Find the line with "Bi₃AgO₆ [P2₁/c] |" in the data below, then restate it and all remaining lines exactly, adding nothing.

── DATA FOR THIS TASK

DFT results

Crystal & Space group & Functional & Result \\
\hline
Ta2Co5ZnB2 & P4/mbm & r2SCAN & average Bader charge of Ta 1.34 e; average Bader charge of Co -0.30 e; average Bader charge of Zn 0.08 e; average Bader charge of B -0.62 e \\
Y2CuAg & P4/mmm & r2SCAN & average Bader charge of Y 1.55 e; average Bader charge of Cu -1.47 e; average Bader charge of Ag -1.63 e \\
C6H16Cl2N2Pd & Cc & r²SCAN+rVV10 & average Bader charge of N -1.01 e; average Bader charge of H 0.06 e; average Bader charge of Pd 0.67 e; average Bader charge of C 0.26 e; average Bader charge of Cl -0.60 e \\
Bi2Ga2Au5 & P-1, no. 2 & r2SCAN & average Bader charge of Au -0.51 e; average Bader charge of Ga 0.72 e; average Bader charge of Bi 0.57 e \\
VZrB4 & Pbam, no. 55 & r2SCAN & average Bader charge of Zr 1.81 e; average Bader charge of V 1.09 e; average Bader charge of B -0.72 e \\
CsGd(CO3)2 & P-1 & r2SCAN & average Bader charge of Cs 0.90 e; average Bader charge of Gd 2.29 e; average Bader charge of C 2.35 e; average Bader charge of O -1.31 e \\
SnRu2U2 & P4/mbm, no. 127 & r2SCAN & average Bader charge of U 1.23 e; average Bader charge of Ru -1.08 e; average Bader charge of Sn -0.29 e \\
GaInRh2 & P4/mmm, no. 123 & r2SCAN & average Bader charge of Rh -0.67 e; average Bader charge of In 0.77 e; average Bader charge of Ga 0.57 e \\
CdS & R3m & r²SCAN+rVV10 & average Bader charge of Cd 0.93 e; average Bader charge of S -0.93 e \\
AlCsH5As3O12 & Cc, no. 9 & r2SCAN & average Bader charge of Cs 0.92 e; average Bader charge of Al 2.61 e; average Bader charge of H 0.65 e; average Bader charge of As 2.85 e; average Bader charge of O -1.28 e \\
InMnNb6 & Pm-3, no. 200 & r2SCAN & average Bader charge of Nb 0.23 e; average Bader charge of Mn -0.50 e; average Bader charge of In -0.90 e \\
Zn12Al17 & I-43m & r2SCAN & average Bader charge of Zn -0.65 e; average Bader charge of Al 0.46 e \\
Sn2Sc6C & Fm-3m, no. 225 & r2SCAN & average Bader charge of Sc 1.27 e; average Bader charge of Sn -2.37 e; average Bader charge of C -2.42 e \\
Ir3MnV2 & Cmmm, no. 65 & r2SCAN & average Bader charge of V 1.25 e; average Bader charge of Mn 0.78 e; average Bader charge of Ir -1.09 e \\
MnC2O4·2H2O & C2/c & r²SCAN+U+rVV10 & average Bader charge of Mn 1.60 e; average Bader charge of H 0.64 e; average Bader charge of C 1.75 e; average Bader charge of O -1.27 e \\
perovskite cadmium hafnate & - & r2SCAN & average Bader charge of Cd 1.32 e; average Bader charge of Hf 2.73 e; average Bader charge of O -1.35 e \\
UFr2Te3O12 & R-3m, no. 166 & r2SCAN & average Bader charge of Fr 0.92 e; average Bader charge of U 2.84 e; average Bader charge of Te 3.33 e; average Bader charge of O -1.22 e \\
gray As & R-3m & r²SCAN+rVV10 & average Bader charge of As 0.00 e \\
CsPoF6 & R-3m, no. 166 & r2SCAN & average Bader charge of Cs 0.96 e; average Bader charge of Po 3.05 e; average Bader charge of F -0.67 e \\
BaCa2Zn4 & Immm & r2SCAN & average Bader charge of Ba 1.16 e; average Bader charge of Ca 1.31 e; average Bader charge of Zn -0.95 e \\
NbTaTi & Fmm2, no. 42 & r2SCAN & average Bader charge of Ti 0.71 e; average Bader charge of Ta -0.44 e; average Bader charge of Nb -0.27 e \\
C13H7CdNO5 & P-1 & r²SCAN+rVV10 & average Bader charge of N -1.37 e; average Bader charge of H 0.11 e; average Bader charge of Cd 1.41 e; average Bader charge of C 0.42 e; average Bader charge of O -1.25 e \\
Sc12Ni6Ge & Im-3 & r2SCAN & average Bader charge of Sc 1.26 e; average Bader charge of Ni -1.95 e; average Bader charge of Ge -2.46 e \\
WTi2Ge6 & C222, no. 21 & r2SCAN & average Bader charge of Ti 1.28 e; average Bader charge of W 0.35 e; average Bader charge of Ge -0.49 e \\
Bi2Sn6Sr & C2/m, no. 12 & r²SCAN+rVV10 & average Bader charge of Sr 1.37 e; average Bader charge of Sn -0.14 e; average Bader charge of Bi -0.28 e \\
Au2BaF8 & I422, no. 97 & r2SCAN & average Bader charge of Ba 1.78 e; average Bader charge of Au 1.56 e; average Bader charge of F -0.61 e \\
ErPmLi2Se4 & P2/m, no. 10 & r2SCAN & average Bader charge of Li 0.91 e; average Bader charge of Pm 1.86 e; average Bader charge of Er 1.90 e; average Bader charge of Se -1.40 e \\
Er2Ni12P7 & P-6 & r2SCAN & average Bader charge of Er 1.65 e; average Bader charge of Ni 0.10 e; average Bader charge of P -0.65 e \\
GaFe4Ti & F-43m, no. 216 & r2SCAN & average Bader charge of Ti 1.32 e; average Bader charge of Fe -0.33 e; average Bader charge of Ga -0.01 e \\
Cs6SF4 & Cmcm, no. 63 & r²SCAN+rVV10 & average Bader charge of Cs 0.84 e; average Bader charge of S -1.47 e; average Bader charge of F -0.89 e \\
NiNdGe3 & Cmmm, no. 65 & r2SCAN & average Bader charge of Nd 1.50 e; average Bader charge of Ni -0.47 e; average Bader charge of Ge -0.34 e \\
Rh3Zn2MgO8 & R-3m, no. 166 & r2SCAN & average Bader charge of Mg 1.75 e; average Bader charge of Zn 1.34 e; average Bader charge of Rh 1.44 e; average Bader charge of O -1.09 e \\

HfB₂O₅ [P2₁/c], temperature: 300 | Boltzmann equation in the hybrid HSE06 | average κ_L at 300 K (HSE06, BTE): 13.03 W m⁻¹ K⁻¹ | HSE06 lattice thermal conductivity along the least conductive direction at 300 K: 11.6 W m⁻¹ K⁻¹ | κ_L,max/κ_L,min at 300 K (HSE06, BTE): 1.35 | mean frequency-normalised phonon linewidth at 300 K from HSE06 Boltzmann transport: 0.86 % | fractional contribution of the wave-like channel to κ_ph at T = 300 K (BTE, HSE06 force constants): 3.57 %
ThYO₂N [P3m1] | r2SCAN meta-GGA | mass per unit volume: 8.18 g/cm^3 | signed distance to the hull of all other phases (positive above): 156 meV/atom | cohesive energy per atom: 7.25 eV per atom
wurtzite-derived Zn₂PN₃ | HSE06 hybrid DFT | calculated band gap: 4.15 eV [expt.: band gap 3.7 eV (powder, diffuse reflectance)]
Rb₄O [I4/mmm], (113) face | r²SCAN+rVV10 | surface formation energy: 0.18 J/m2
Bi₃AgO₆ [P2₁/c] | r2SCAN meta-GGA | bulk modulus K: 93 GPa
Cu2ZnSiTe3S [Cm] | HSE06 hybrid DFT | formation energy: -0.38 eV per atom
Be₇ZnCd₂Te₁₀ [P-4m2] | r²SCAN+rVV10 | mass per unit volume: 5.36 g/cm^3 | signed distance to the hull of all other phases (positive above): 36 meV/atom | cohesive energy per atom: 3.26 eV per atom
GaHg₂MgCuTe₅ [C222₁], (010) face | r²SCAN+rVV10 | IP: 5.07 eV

────

RESULT OF THE TASK |
Bi₃AgO₆ [P2₁/c] | r2SCAN meta-GGA | bulk modulus K: 93 GPa
Cu2ZnSiTe3S [Cm] | HSE06 hybrid DFT | formation energy: -0.38 eV per atom
Be₇ZnCd₂Te₁₀ [P-4m2] | r²SCAN+rVV10 | mass per unit volume: 5.36 g/cm^3 | signed distance to the hull of all other phases (positive above): 36 meV/atom | cohesive energy per atom: 3.26 eV per atom
GaHg₂MgCuTe₅ [C222₁], (010) face | r²SCAN+rVV10 | IP: 5.07 eV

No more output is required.